We conducted two power studies on our system. One early on, which showed high figures mostly due to unoptimized code and improper clock frequencies, a second one with full peripheral integration. By the end, our system was showing promise in terms of power consumption, allowing us to deploy for durations exceeding both the original estimates and the project specifications.

  First Study Second Study
Baseline - Wake 13.43 mA 6.99 mA
Baseline - Sleep 2.9 mA 2.7 mA
Mic + SAI + DMA 23.6 mA 10.37 mA
DSP + Inference 16.0 mA 12.46 mA
MicroSD Write 14.1 mA 7.74 mA

Better-than-Algorithmic Compression

Finally, we arrive at another important issue: how do you store data securely, for a year or more, under restrictive and unpredictable conditions? There is a simple solution: SD cards are small, light, and mostly lossless, in addition to having fast and power-efficient write cycles. The biggest issue with this approach is that data can’t be collected until the deployment is complete, a feature that can prove very inconvenient, depending on the use case. Given that our collaborators have an already established LoRa (Long Range) network, we did a lot of work trying to make our system integrate wireless communications as an alternative to SD storage.

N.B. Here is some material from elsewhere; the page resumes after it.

First-principles data

With r²SCAN, we obtain for ordered Ba<sub>0.5</sub>Sr<sub>0.5</sub>O (P4/nmm) a calculated band gap of 2.59 eV. Calculations on Sc<sub>2</sub>YNa<sub>3</sub>O<sub>6</sub> (C2/m) with GW (G₀W₀@r²SCAN) yield a calculated band gap of 6.99 eV. With r²SCAN, we obtain for La2Pt2InPbGe2 (Immm) a calculated band gap of 0.00 eV. Calculations on LaRbO<sub>2</sub> (R-3m) with HSE06 yield a calculated band gap of 4.83 eV. With an optimally tuned hybrid with spin-orbit coupling, we obtain for β-gallium sesquioxide a calculated band gap of 5.12 eV. As measured, it has a band gap of 4.6 eV (β). Calculations on 12R-PbI2 (R-3m) with HSE06 yield a calculated band gap of 2.94 eV. Measurements on PbI2 (hexagonal, P-3m1) find a band gap of 2.57 eV. Calculations on Cs2PdF6 (Fm-3m) with DD-r²SCANH with spin-orbit coupling yield a calculated band gap of 7.87 eV. Calculations on KAcPb2 (Fm-3m) with r²SCAN+rVV10 yield a calculated band gap of 0.00 eV. Calculations on Al<sub>7</sub>Cu<sub>16</sub>Tm<sub>6</sub> (Fm-3m) with r²SCAN (remark: 4f levels left out) yield a calculated band gap of 0.00 eV. Calculations on inverse perovskite InLu<sub>3</sub>N with r²SCAN+rVV10 yield a calculated band gap of 0.00 eV. Calculations on Ba2Cu3TaO6 (P63/mcm) with r²SCAN yield a calculated band gap of 2.03 eV. With r²SCAN+rVV10, we obtain for TiLiON (P-3m1) a calculated band gap of 1.32 eV. With HSE06, we obtain for Na3ScBr6 (No. 163) a calculated band gap of 4.87 eV. Calculations on silver zinc iodide (I-4) with r²SCAN yield a calculated band gap of 2.53 eV. Calculations on CuPbBS<sub>3</sub> (P2<sub>1</sub>3) with HSE06 yield a calculated band gap of 2.17 eV. Calculations on ordered K<sub>0.2</sub>Na<sub>0.8</sub>Cl (R-3m) with DD-RSH-CAM yield a calculated band gap of 8.93 eV. With HSE06, we obtain for sodium beryllate (P2<sub>1</sub>/c) a calculated band gap of 4.48 eV. With r²SCAN, we obtain for rock-salt ZrS (Fm-3m) a calculated band gap of 0.00 eV. Experimentally, it has a band gap of 0 eV (NaCl type, a metal, no gap). With HSE06, we obtain for CsPb2Cl9 (P63/mmc) a calculated band gap of 2.25 eV. Calculations on Pt<sub>4</sub>LaRb (R-3m) with r²SCAN+rVV10 yield a calculated band gap of 0.00 eV. With r²SCAN, we obtain for LaO<sub>2</sub>H<sub>2</sub>Br (P2<sub>1</sub>/m) a calculated band gap of 4.58 eV. With HSE06, we obtain for SrAgSb (P4/nmm) a calculated band gap of 0.22 eV. With r²SCAN, we obtain for Hf2CuAl5 (P4/mmm) a calculated band gap of 0.00 eV. Calculations on AlGaMgO<sub>4</sub> (P4<sub>1</sub>22) with r²SCAN yield a calculated band gap of 4.51 eV. Calculations on NaTeF5 (Cm) with r²SCAN yield a calculated band gap of 5.85 eV. With r²SCAN, we obtain for Rh3PbC (Pm-3m) a calculated band gap of 0.00 eV. With HSE06, we obtain for SrNaSb (P4/nmm) a calculated band gap of 1.56 eV. Calculations on SnLuNaO<sub>4</sub> (Pnma) with r²SCAN+rVV10 yield a calculated band gap of 2.31 eV. With HSE06, we obtain for Cu3TaTe4 (P-43m) a calculated band gap of 1.75 eV. With r²SCAN+rVV10, we obtain for Ni<sub>4</sub>La<sub>3</sub>I (P-6m2) a calculated band gap of 0.00 eV. Calculations on Rh<sub>3</sub>Sc<sub>2</sub>Si<sub>5</sub> (P4/mnc) with r²SCAN yield a calculated band gap of 0.00 eV. Calculations on LaN<sub>2</sub> (I4/mcm) with GGA-PBE yield a calculated band gap of 0.00 eV.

Famously, wireless communications are very power-hungry. LoRa uses less power by transmitting data through “chirps”, at the cost of significantly lower bandwidth and longer uplink times. More importantly, LoRa is still by far the most power-intensive of our system. To reduce this issue, and to avoid blocking the network for too long, it quickly became apparent that we would need to compress our audio files significantly. In fact, if we reduced it enough for a full transmission, we could avoid running inference on-device at all, and classify the sound files with more powerful compute resources elsewhere in the network. For now, we decided to see how far we could take the compression. And, after implementing SD writes with FATFS, we stumbled upon an interesting–and promising–alternative to audio codecs: autoencoders.

The idea behind autoencoders is as follows: a multi-layer perceptron (the encoder) is trained to compress, for example, an image of a spectrogram into a set of embeddings, which another MLP (the decoder) can then decompress into a reasonably accurate representation of the original image. If you sever the two parts of the model, you get a section which can encode images into a smaller representation (known as the “latent space”) and a section which can decode it to its original state. Why would you use this, instead of compressing your audio algorithmically (e.g., MP3)? In theory, an autoencoder could reduce the amount of information significantly more than an algorithm by ignoring aspects of the audio irrelevant to classification and only focusing on the features that distinguish two spectrograms you care about.

Sample autoencoder input and output, spectrograms courtesy of Anu Jajodia

Putting everything together, we arrive at a cutting-edge device capable of acting as a low-power edge node within and without an external network: a versatile device for analyzing animal behavioral data, which ultimately has the potential to aid countless conservation efforts. We hope our work will be of use to the San Diego Zoo, and continue to be iterated on for years to come.